Not long ago, my father brought a large piece of magnetite, or lodestone, that had once been my grandfather's. A metal plate and hook are fastened to the top of the stone so it can be suspended. I picture my grandfather camping on the high plateaus of the western Great Plains, hauling out this forty pound stone and hanging it from a branch to amuse others at the campsite with his one-of-a-kind compass. I'm delighted to have this odd treasure. If I hung it in my home, I suspect there's a chance the points and bulges of this crude needle will swing toward the shelf where Merwin's books sit, poem after poem in those pages, their glistening images, their magnetic seriousness.

Thomas McGrath's tribute poem for Merwin, 'Totems (III)' provides some useful insights or approaches to the sometimes mysterious and puzzling poems. It begins: "If you follow his tracks in the deep snow you can't believe it- / Sometimes a two-legged, sometimes a four-legged, sometimes a winged, sometimes / A boat-or a barn door-it's certainly Merwin." This was one of the things I most admired about Merwin's poems-the surprising perspectives and the riddles. I love finding myself suddenly on a mountain in the rain in the leaves or in some far distant time. And I enjoy the challenge of having to follow or find my way back (or farther afield), with only the language and voice to guide me. The sureness of voice, the moral stance, and the richness of image made it easy to persist in finding the gift of unfamiliar landscapes and experiences, to eventually put the poem on like a mask or a telescope.

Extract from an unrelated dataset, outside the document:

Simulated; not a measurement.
{"formula": "ThNI", "space_group": "P4/nmm", "property": "point defect", "of": {"defect": "interstitial N"}, "method": {"name": "HSE06 supercell at one k-point, with the atoms held where r²SCAN+rVV10 left them after a search in PBEsol, and corrected for its size", "program": "VASP 6.6.1, with our DFT code for the band gap and the permittivities, and pydefect 0.10.1 for the correction", "known_error": "This sort of defect wasn't checked systematically, but donors' levels deeper than 0.1 eV were 0.3 eV from measured ones on average, and anion vacancies' 0.5 eV."}, "notes": ["Charges from +3 to −3 were calculated, in a supercell of 48 atoms whose images lie 11.6 Å apart. There, at one k-point, VASP relaxed 24 defect structures with PBEsol, and then, with r²SCAN+rVV10, the best at each charge that the defect held. A relaxation stops, often at its first step in the second functional, once it is predicted to gain under 4 meV more in the first or 8 meV in the second, and that gain is counted. One that runs out of steps may have up to 50 meV left. The size correction (after Kumagai and Oba) uses a static permittivity of 7 to 22 by axis.", "Only a few of its possible places were calculated, so a lower one may have been missed. Only the nearest neighbours are listed, so longer bonds may be left out.", "The remaining notes are on the crystal's structure and ground state.", "The gap in r²SCAN+rVV10 is typically 20 to 30% too narrow, by our tests.", "With spin–orbit coupling a gap in r²SCAN+rVV10 is usually too narrow, so it needn't be nearer the real one than the gap without."], "caution": "Some of these results are doubtful; see the notes after them.", "values": {"host_band_gap_eV": 3.71, "stable_charges": [3, 1, -1, -3], "further_charges_may_be_stable": true, "transition_levels": [{"charges": "+3/+1", "above_valence_band_eV": 1.07, "below_conduction_band_eV": 2.64}, {"charges": "+1/-1", "above_valence_band_eV": 1.39, "below_conduction_band_eV": 2.32}, {"charges": "-1/-3", "above_valence_band_eV": 3.46, "below_conduction_band_eV": 0.25}]}, "structure": {"origin_choice": 2, "cell": {"a": 4.108, "c": 9.267}, "sites": [["Th", "2c", 0.25, 0.25, 0.1227], ["N", "2a", 0.75, 0.25, 0], ["I", "2c", 0.25, 0.25, 0.6643]], "relaxed_in": "r²SCAN+rVV10", "starting_structure": "a calculated one from the Materials Project"}, "ground_state": {"method": "r²SCAN+rVV10", "program": "our DFT code", "energy_above_hull_meV_per_atom": 0, "magnetic_order": "none"}, "notes_on_the_results": {"notes": ["VASP then ran HSE06 on eight of the defect's structures and on the perfect cell, with the atoms held. Those are the states that were stable in r²SCAN or might become so, and the hybrid hasn't tested any other charge. The valence-band top is the perfect cell's highest level, moved by r²SCAN's step from its k-point to the true top, and the gap of 3.7 eV is HSE06's by our DFT code. These values leave out spin–orbit coupling, which narrows the ground state's gap by 0.24 eV.", "As the Fermi level rises through the gap, the defect's charge goes from +3 to +1, then −1, then −3. (+3/+1) lies 1.07 eV above the valence-band top and 2.64 eV below the conduction-band bottom. It takes more than one electron at once (negative U), and there the charge +2 lies 0.36 eV higher. (+1/−1) lies 1.39 eV above the valence-band top and 2.32 eV below the conduction-band bottom. It takes more than one electron at once, but there the charge 0 lies 0.01 eV higher, so near that a negative U isn't shown. (−1/−3) lies 3.46 eV above the valence-band top and 0.25 eV below the conduction-band bottom. It takes more than one electron at once (negative U), and there the charge −2 lies 0.45 eV higher.", "Counting from the valence-band top, the study from r²SCAN+rVV10's energies, in the same gap, has (+3/+1) at 0.99 eV; (+1/0) at 1.32 eV; (0/−1) at 1.35 eV; (−1/−3) at 3.36 eV.", "At a charge of −3, it has 2 Th at 2.11 Å, and 2 I atoms have moved 0.7 to 0.8 Å away from it. At a charge of −1, it has 1 N at 1.47 Å. At a charge of +1, it has 1 N at 1.29 Å. At a charge of +3, it has 2 N at 1.33 Å, and one Th atom has moved 0.8 Å away from it.", "At a charge of +3, HSE06 leaves a force of 1.7 eV/Å, net of any in the perfect cell, on an atom, so that state might gain up to some tenths of an eV by relaxing.", "Much of the conduction-band bottom lies on Th, whose 5f levels r²SCAN+rVV10 misplaces, so the defect's levels are less sure than usual. So near the conduction-band bottom, and at so high a charge, (−1/−3) may not lie in the gap at all, given the error of the correction for the cell's size.", "HSE06 often makes so wide a gap too narrow, by a few tenths of an eV or, in the widest, by over 2 eV, so levels may lie further from one edge or both than is given, and one just inside the true gap may be missed."]}, "run_times": {"this_property": ["Our DFT code, r²SCAN single point, 2 runs (6 atoms): 3 s (64 k-points) and 8 s (256 k-points) on 4 vCPUs (Intel Xeon).", "Our DFT code, r²SCAN single point with band energies, 3 runs (6 atoms): from 4 s (64 k-points, bands at 10 k-points) to 9 s (64 k-points, bands at 55 k-points) on 4 vCPUs (Intel Xeon), summing to 18 s.", "Our DFT code, HSE06 single point with band energies (6 atoms, 36 k-points, bands at 2 k-points): 18 s on 16 vCPUs (Intel Xeon).", "Our DFT code, r²SCAN DFPT Γ-point phonons, permittivity and Born charges with their ground state (6 atoms, 64 k-points, 64-point k-mesh for the field's response in a reduced basis): 2.0 min on 4 vCPUs (Intel Xeon).", "pydefect, finite-size charge corrections, 40 runs: 2 to 5 s each on 4 vCPUs (AMD EPYC), summing to 96 s.", "Its runs, timed or not, include those on the perfect crystal, and the semilocal search for the defect's structures."]}}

'Hearing' (the penultimate poem from Opening the Hand) contains an apt depiction of what a reader may experience with Merwin's large body of work. Here we follow the poet as he climbs a cliff face to fill his tin cup with falling water:

"holding on I moved closer
left foot on a rock in the water
right foot on a rock in deeper water
at the edge of the fall
then from under the weight of my right foot
came a voice like a small bell singing
over and over one clear treble
syllable

I could feel it move
I could feel it ring in my foot in my skin
everywhere
in my ears in my hair
I could feel it in my tongue and in the hand
holding the cup
as long as I stood there it went on
without changing"

If the day comes when I have the opportunity to guide a younger poet (as I was once guided) I will say, "Here, read this. This is W. S. Merwin."